Part IV: PDE SolversChapter 4 of 6

PDE Numerical Methods

Discretizing partial differential equations on spatial grids: finite differences, finite elements, and spectral methods for the heat equation, wave equation, and Laplace's equation.

PDE Classification

The three canonical types of second-order PDEs, each with distinct physical behavior and numerical requirements:

Parabolic (Heat)

\(u_t = \alpha u_{xx}\)

Diffusion, smoothing. Information propagates at infinite speed.

Hyperbolic (Wave)

\(u_{tt} = c^2 u_{xx}\)

Waves, propagation. Finite speed, characteristics.

Elliptic (Laplace)

\(u_{xx} + u_{yy} = 0\)

Steady-state, boundary value problem. No time dependence.

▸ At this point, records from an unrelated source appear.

Q: What does r²SCAN+rVV10 give for a V_{Hg}[0] center in HgMnO3 (R-3) (vs. pure elements, 40 atoms/cell)?
A: The energy of formation is 2.63 eV.

Q: What does PBEsol give for a Li_{i}[0] center in SrCaSiO4 (P2_1/m) (vs. pure elements, 28 atoms/cell)?
A: The energy of formation is 1.20 eV.

Q: What does MACE-MPA-0 (machine-learned potential) give for a V_{Pd}[0] center in TiPdGe (F-43m) (vs. pure elements, 48 atoms/cell)?
A: The energy of formation is 1.56 eV.

Q: What does SevenNet-0 (machine-learned potential) give for a neutral O vacancy in InSb2O4Br (P4/mmm) (32-atom cell, from the pure elements)?
A: The energy of formation is 3.23 eV.

Q: What does r²SCAN give for a V_{In}[0] center (4-fold site) in Ba2AgIn3Sn4 (P-4m2) (vs. pure elements, 30 atoms/cell)?
A: The energy of formation is 0.07 eV.

Q: What does r²SCAN+rVV10 give for a neutral Mn-on-Ir antisite in Mn2IrAl (F-43m) (32-atom cell, from the pure elements)?
A: The energy of formation is 2.26 eV.

Q: What does revTPSS give for a V_{Ge}[0] center (site 2 of 5) in Ge5Si11 (P3m1) (Si-rich limit, 64-atom supercell) (remark: doubtful: it includes the strain energy of another functional's geometry)?
A: The energy of formation is 2.42 eV.

Task: estimate the PBEsol result for a V_{W}[0] center in TiWMo2Si8 (P4/mmm) (vs. pure elements, 48 atoms/cell).
Answer: energy of formation 3.93 eV

Q: What does vdW-DF2 give for a V_{Pt}[0] center (site 2 of 3) in Ca2MgPt4Ge3 (C222) (vs. pure elements, 30 atoms/cell) (remark: doubtful: it includes the strain energy of another functional's geometry)?
A: The energy of formation is 0.08 eV.

Task: estimate the PBEsol result for a Ge_{Co}[0] center in TiMnCoGe (F-43m) (vs. pure elements, 32 atoms/cell) (remark: doubtful).
Answer: energy of formation 2.80 eV

Q: What does SevenNet-0 (machine-learned potential) give for a V_{N}[0] center (next to 3 Mo and 3 Nb) in ZrNb2MoN4 (P3m1) (vs. pure elements, 32 atoms/cell)?
A: The energy of formation is 0.58 eV.

Q: What does optB88-vdW give for a C_{i}[0] center in Ti6CO2 (Pnnm) (vs. pure elements, 36 atoms/cell) (remark: doubtful: it includes the strain energy of another functional's geometry)?
A: The energy of formation is -1.57 eV.

Task: estimate the PET-OMat-S+D3(BJ) (machine-learned potential) result for an As_{Sb}[0] center (site 1 of 3) in InGa5As3Sb3 (Pmm2) (vs. pure elements, 24 atoms/cell).
Answer: energy of formation -0.41 eV

Task: estimate the r²SCAN result for a Te_{i}[0] center in Pb2SeTe (Pmm2) (vs. pure elements, 32 atoms/cell).
Answer: energy of formation 1.53 eV

Task: estimate the HSE06 result for a N_{i}[0] center in Ti4N (Cmmm) (Ti-rich limit, 30-atom supercell) (remark: doubtful: it includes the strain energy of another functional's geometry).
Answer: energy of formation 0.06 eV

Q: What does rev-vdW-DF2 give for a neutral Ti vacancy (next to 6 Ge, 3 Ni and 1 Pt) in Ti3Pt2NiGe3 (P3m1) (36-atom cell, from the pure elements) (remark: doubtful: it includes the strain energy of another functional's geometry)?
A: The energy of formation is 4.29 eV.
Calculated properties

Formula  Symmetry  System  Functional  Remark  ω_max(Γ) [cm-1]  lab value
rhombohedral B2NP  R3m  under uniaxial strain of +2.4% in the [0001] direction  DFT-PBEsol  without LO-TO splitting  928  -
rutile titanium dioxide  P42/mnm  +2% [100] uniaxial strain, lateral dimensions fixed  DFT-PBEsol  without LO-TO splitting  769  unstrained TiO2 (rutile, P42/mnm): highest zone-centre phonon 826 cm⁻¹ (B2g, highest Raman-active mode)
CdI2-type hafnium disulfide  -  -  DFT (LDA)  without LO-TO splitting  341  highest zone-centre phonon 338 cm⁻¹ (Raman at room temperature)
monoclinic AuInMn3O8  Cm  -  SevenNet-0 (machine-learned potential)  without LO-TO splitting  560  -
tetragonal bismuth oxyselenide (Bi2O2Se)  I4/mmm  under uniaxial strain of -4.5% in the [001] direction  DFT-PBEsol  without LO-TO splitting  430  -
1T-rhodium ditelluride  P-3m1  -  DFT-PBE  without LO-TO splitting  181  -
Ba2ZrSnO6  P4/mmm  -  DFT (LDA)  without LO-TO splitting  767  -
CdTaO3  Pm-3m  -  DFT-PBE  without LO-TO splitting  517  -
Cd2AsBr  P3m1  -  PET-OMat-S (machine-learned potential)  without LO-TO splitting  199  -
orthorhombic IrCoAl4  Cmmm  -  MACE-MPA-0 (machine-learned potential)  without LO-TO splitting  384  -
monoclinic Cd3Zn2S3Se2  Cm  -  PET-MAD-S 1.6 (machine-learned potential)  without LO-TO splitting  311  -
aluminum arsenide (AlAs)  -  under uniaxial strain of -1.5% in the [111] direction  DFT-PBEsol  without LO-TO splitting  359  unstrained AlAs (zinc blende, F-43m): highest zone-centre phonon 363 cm⁻¹ (Raman)
trigonal barium disilicide  -  -  PET-OMat-S (machine-learned potential)  without LO-TO splitting  387  BaSi2 (orthorhombic, Pnma): highest zone-centre phonon 486 cm⁻¹ (film, Raman microscopy)
tetragonal Fe9Co5Ni2  P4/mmm  -  MEAM (force field)  without LO-TO splitting  307  -
monoclinic In2Ga4PAs5  Pm  -  PET-MAD-S 1.6 (machine-learned potential)  without LO-TO splitting  342  -
trigonal Sn2Ge5Si5  P3m1  -  GFN1-xTB (tight binding)  without LO-TO splitting  449  -
tetragonal NaNdO2  I41/amd  fixed NaGdO2 cell  DFT-PBE  without LO-TO splitting  497  -
tetragonal sodium orthovanadate (Na3VO4)  I-42m  +2.4% biaxial strain in (001), no Poisson relaxation  DFT-PBEsol  without LO-TO splitting  808  -
NaCl-type barium sulfide  -  -  PW91  without LO-TO splitting  139  highest zone-centre phonon 150 cm⁻¹ (infrared reflection TO mode)
orthorhombic VTaSe4  Cmmm  -  PET-OMat-S (machine-learned potential)  without LO-TO splitting  277  -
monoclinic In3Ga2AlN6  Cm  -  GFN1-xTB (tight binding)  without LO-TO splitting  491  -
MgCdI4  -  sheet  DFT (r2SCAN)  without LO-TO splitting  240  -
monoclinic AgCu5Sn2  Pm  -  SevenNet-0 (machine-learned potential)  without LO-TO splitting  196  -
FeSi-type RuSi  P213  -  MACE-MPA-0 (machine-learned potential)  without LO-TO splitting  419  -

DFT results

crystal & space group & system & theory & result \\
\hline
ordered In$_{0.625}$Ga$_{0.375}$Se$_{0.875}$S$_{0.125}$ & P3m1, No. 156 & +1.6% equibiaxial strain in (0001) & evGW@r2SCAN & computed band-gap energy 1.37 eV \\
PbCd3S3Se & R3m & - & DFT-PBEsol & formation energy per atom -0.51 eV atom⁻¹ \\
Ca$_2$AsH & P4/nmm, No. 129 & - & DFT-PBEsol & static dielectric constant 19.8 \\
ordered Mg$_{0.5}$Cd$_{0.25}$Zn$_{0.25}$S & P3m1, No. 156 & P3m1 configuration, 30% heteroatomic pairs & DFT-r2SCAN & relative energy taking the P3m1 atomic ordering with 20% unlike-species pairs as zero 1.234 meV per atom \\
First-principles data

Task: estimate the TM result for a sheet of SnZnSSe (remark: doubtful).
Answer: electron affinity χ 3.90 eV

Q: What does mBJ give for SrIr2P2 in P32, #145?
A: The computed largest gap near EF is 0.351 eV and the computed E_LUMO − E_HOMO is 0.351 eV.

Q: What does PBEsol give for Ni5S8 in C2/m?
A: The volume per atom is 14.3 A^3/atom.

Q: What does TM give for Y4SiPTe2 in P2/m, #10?
A: The E_f is -1.44 eV per atom.

Task: estimate the BEEF-vdW result for the (101) surface of Tl2WBr6 in I4/m (5.9 Å film).
Answer: density of electronic states g(E) within roughly 0.2 eV on either side of the Fermi level 1.287 states/eV per atom

Q: What does r2SCAN give for a neutral Ga monovacancy (next to 2 N) in Ga2NAs in Cm, #8 (32-atom cell, μi = μi(pure element))?
A: The defect formation enthalpy ΔHf is 1.54 eV.

Q: What does PBEsol give for RbCuCl3 in I4/mmm, #139 (remark: without LO-TO splitting)?
A: The highest optical phonon frequency at Γ is 342 cm⁻¹.

Task: estimate the PET-OMAD-S (machine-learned potential) result for the (0 0 1) surface of AlSiP3 in Pnma, #62 (12.1 Å thick).
Answer: surface energy 0.77 J/m^2

Q: What does HSE06 give for the (0 1 0) surface of Ga2Al3P4As in Imm2, #44 (5.8 Å thick)?
A: The computed smallest direct gap is 1.224 eV.

Task: estimate the r2SCAN result for the (1 0 0) surface of CoNi2Zn in I4/mmm, #139 (7.1 Å thick) (remark: doubtful).
Answer: spin polarization near the Fermi level -63.55 %

Q: What does r2SCAN give for the (1 1 0) surface of Ru5GeSi4 in P4/mmm, #123 (6.2 Å thick)?
A: The work function Φ is 4.85 eV.

Task: estimate the vdW-DF3-opt2 result for zircon-type ScVO4.
Answer: computed bandgap energy 2.72 eV
When it is measured, the optical gap is 3.49 eV (77 K, lowest band of the luminescence excitation spectrum).

Task: estimate the LAK result for RuCuAl3 in I4mm, #107.
Answer: density of electronic states g(E) within roughly 0.4 eV on either side of the Fermi level 0.246 states/eV per atom

Task: estimate the r2SCAN result for MgBeSn2P4 in I-4, #82.
Answer: direction-averaged hole mass mh (harmonic mean) 0.281 m_0, shear modulus (VRH average) 39.63 GPa, E_Hill 100.2 GPa, elastic stiffness constant C11 103.2 GPa, elastic stiffness constant C12 52.91 GPa and elastic stiffness constant C13 52.71 GPa

Task: estimate the LAK result for HfW2TiO8 in Cmm2, #35.
Answer: density of electronic states g(E) within roughly 0.4 eV on either side of the Fermi level 0.282 states/eV per atom

Q: What does PBEsol give for the (010) surface of SmOF in Pnma (7.4 Å film)?
A: The average nearest-neighbor distance ⟨dNN⟩ is 2.255 Å, the slab thickness between the outermost nuclei is 5.754 Å and the closest atom–atom distance is 2.194 Å.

1. Finite Difference Approximations

Replace derivatives with differences on a discrete grid. From Taylor expansion:

Forward: \(u'(x) \approx \frac{u(x+h) - u(x)}{h} + O(h)\)

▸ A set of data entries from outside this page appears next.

DFT results

Compound, System, Theory, Remark, Result
Rh(cyclo[CH2CH2CHCHCH2CHCHCH]) adsorbed on Rh(111), -, RPBE//rev-vdW-DF2, the same calculation in rev-vdW-DF2 missed its lab check, formation energy referenced to solid Rh and gas-phase CH4 and H2 9.61 eV
"AlN(10-10) surface carrying 19.4 adsorbed hydrogen atoms per nm², with no adsorbates beforehand", "reaction H(g) → H(surface), 0.93 nm² surface cell", r²SCAN+rVV10, "not checked against measurements; a rebuilt layer, which a real surface needn't reach", mean ΔE_rxn from zero up to this coverage -2.73 eV
the reaction Pt(PF3)4(g) + 1/2 Si2H6(g) → PtSi(s) + 4 PF3(g) + 3/2 H2(g), -, ωB97M(2) with measured sublimation enthalpies and rev-vdW-DF2's formation energy of the solid, the same calculation in ωB97M-V missed its lab check, enthalpy change of the reaction at 298 K 0.33 eV
one Fe atom on unsupported monolayer h-BN with a four-atom pore (one B and its three neighbours missing), in its adsorbed configuration, r²SCAN+rVV10, -, "Bader effective charge of Fe, positive for electron loss 0.37 e; Hirshfeld magnetic moment of Fe 2.25 Bohr magnetons; total magnetisation 2 Bohr magnetons; minimum Fe–B distance 1.98 angstrom"
CH3C(O)CHCHCHCH* → CH2C(O)CHCHCHCH* + H* on Ir(211), -, rev-vdW-DF2, -, "transition-state C–H bond length for the bond being broken 1.50 angstrom; imaginary frequency of the transition state (magnitude, rigid slab) 692 cm⁻¹; net atomic Bader charges summed over the adsorbate in the transition state -0.65 e; ZPE difference between transition state and initial state -0.13 eV"
intermediate of the gas-phase silylation Rh(CH2CHCHCH2)Cp + SiH4 → Rh(CH2CHCHCH2)(SiH3) + CpH, "singlet, whose only reacting bonds are the old Rh-C and the new Rh-Si, off the path", ωB97X-D3(BJ), -, "entropy with respect to the infinitely separated reactants (298 K, 1 bar) -132.6 J/(mol K); r_Rh–H (extra reactant–reactant bond) 1.55 angstrom; Mayer bond order of the additional Rh–H bond between the two reactants 0.72; overall charge on the first reactant's atoms by Hirshfeld (stockholder) partitioning 0.20 e"
non-crystalline In–Ga–Zn oxide with [In]:[Ga]:[Zn] = 2:1:2, "O atom (neighbours Zn at 1.91 Å (which has 4 O), Zn at 2.08 Å (4 O), In at 2.09 Å (5 O), In at 2.22 Å (5 O)), melt-quench model no. 3, without defects, 1 eV smearing, energy calibration from the experimental ZnO peak position", r²SCAN with half a core hole, such values missed their lab check; a learned potential made the glass, "O K-edge absorption onset at a cross section of 0.25 Mb 531.70 eV; E_centroid (O K-edge XAS, 528–548 eV) 538.94 eV; O K-edge XAS peak position (1st of 3 peaks) 534.3 eV; absorption peak position E_peak at the O K edge (peak 2 of 3) 537.4 eV; photon energy at the 3rd of 3 O K-edge absorption maxima 542.2 eV"
rutile-type TiO2, "(100) film strained 50% of the way to the lattice of MoO2, space group Pnnm, the ideal rutile cell's axes, single domain at 0 K and fixed strain", r²SCAN+rVV10 with PBEsol's Born charges and ε∞, this method missed its lab check; undoped rutile TiO2 comes out much too soft, out-of-plane εr between E = −1 and +1 MV/cm 153; field-induced polarization perpendicular to the film at 1 MV/cm 13.46 μC cm⁻²; electrostatic energy density stored at 1 MV/cm along the film normal 6.40 J/cm³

First-principles data

| crystal | symmetry | method | remark | volume [Å³ per atom] |
|---|---|---|---|---|
| tetragonal RbMnS2 | I-4m2, #119 | PET-OMat-S (machine-learned potential) | not the ground state | 25.1 |
| Fe3As | Pm-3m | SOGGA | - | 11.5 |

First-principles data

Q: What does r2SCAN meta-GGA give for Bi2ZnO5 [Pbca]?
A: The atomic volume is 14 Å3/atom.

Q: What does r2SCAN meta-GGA give for Ti3Mn2Rh [P4/mmm]?
A: The atomic volume is 14 Å3/atom.

Q: What does r2SCAN meta-GGA give for Hf₂N₂Ti [C2/m]?
A: The atomic volume is 13 Å3/atom.

In the lab, CdCrO4 (Cmcm) shows a volume of 14.29 Å³/atom (diffraction).
Q: What does r2SCAN meta-GGA give for α-CdCrO₄?
A: The atomic volume is 14 Å3/atom.

Experiment gives H2Mg (P42/mnm) a volume of 10.27 Å³/atom (diffraction).
Task: estimate the r2SCAN meta-GGA result for alpha-H₂Mg.
Answer: atomic volume 10 Å3/atom

Experimentally, BW (I41/amd) has a volume of 10.27 Å³/atom (diffraction).
Q: What does r2SCAN meta-GGA give for CrB-type BW?
A: The atomic volume is 10 Å3/atom.

As measured, F2Zn (P42/mnm) has a volume of 11.55 Å³/atom (diffraction).
Q: What does r2SCAN meta-GGA give for F₂Zn [Pbcn]?
A: The atomic volume is 11 Å3/atom.

Experiment gives LaMn2Si2 (I4/mmm) a volume of 17.96 Å³/atom (diffraction).
Q: What does DFT (PBEsol) give for LaMn₂Si₂ [I4/mmm]?
A: The atomic volume is 16 Å3/atom.

Q: What does r²SCAN+rVV10 give for F₂N₅PS₃ [R3m]?
A: The atomic volume is 16 Å3/atom.

Experiment gives As3CaFe5 (P21/m) a volume of 14.78 Å³/atom (293 K, diffraction).
Q: What does r²SCAN+rVV10 give for As₃CaFe₅ [P2₁/m]?
A: The atomic volume is 15 Å3/atom.

Q: What does r2SCAN meta-GGA give for C₄NbTi₄ [I4/m]?
A: The atomic volume is 11 Å3/atom.

Task: estimate the r2SCAN meta-GGA result for Ni₄O₈Y [R3̄m].
Answer: atomic volume 12 Å3/atom

Task: estimate the r²SCAN+rVV10 result for Ca₃Se₄Sn [P4/mmm].
Answer: atomic volume 26 Å3/atom

Q: What does r2SCAN meta-GGA give for Mn3Al10 [P63/mmc] (no spin)?
A: The atomic volume is 14 Å3/atom.

Task: estimate the r2SCAN meta-GGA result for HfO₄Ti [Cmmm].
Answer: atomic volume 11 Å3/atom

When Zr5CuBi3 (P63/mcm) is measured, the volume is 22.81 Å³/atom (293 K, diffraction).
Q: What does r2SCAN meta-GGA give for Zr5CuBi3 [P63/mcm]?
A: The atomic volume is 22 Å3/atom.

Q: What does r2SCAN meta-GGA give for AlGeMn₆ [C2/m]?
A: The atomic volume is 14 Å3/atom.

Q: What does r2SCAN meta-GGA give for CdLi₂O₂ [P3̄m1]?
A: The atomic volume is 10 Å3/atom.

Task: estimate the r²SCAN+rVV10 result for AsCdP [I2₁2₁2₁].
Answer: atomic volume 23 Å3/atom

Task: estimate the r2SCAN meta-GGA result for Ca₃H₉Ni₂ [P3̄m1].
Answer: atomic volume 9 Å3/atom

Experimentally, O2Sb (C2/c) has a volume of 12.66 Å³/atom (diffraction).
Q: What does r2SCAN meta-GGA give for beta-O₂Sb?
A: The atomic volume is 13 Å3/atom.

Task: estimate the r2SCAN meta-GGA result for CoV [I4₁/amd].
Answer: atomic volume 12 Å3/atom

Task: estimate the r2SCAN meta-GGA result for CuIn₂LiSe₄ [I4̄].
Answer: atomic volume 25 Å3/atom

Task: estimate the HSE06 hybrid DFT result for AlCu₂InSe₄ [I4̄].
Answer: atomic volume 23 Å3/atom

Central: \(u'(x) \approx \frac{u(x+h) - u(x-h)}{2h} + O(h^2)\)

Second derivative: \(u''(x) \approx \frac{u(x+h) - 2u(x) + u(x-h)}{h^2} + O(h^2)\)

2. Heat Equation: Explicit Method

The 1D heat equation \(u_t = \alpha u_{xx}\) with the FTCS (Forward Time, Central Space) scheme:

\(u_j^{n+1} = u_j^n + r(u_{j+1}^n - 2u_j^n + u_{j-1}^n)\)

where \(r = \alpha \Delta t / (\Delta x)^2\). Stable only if \(r \leq 1/2\) (von Neumann analysis).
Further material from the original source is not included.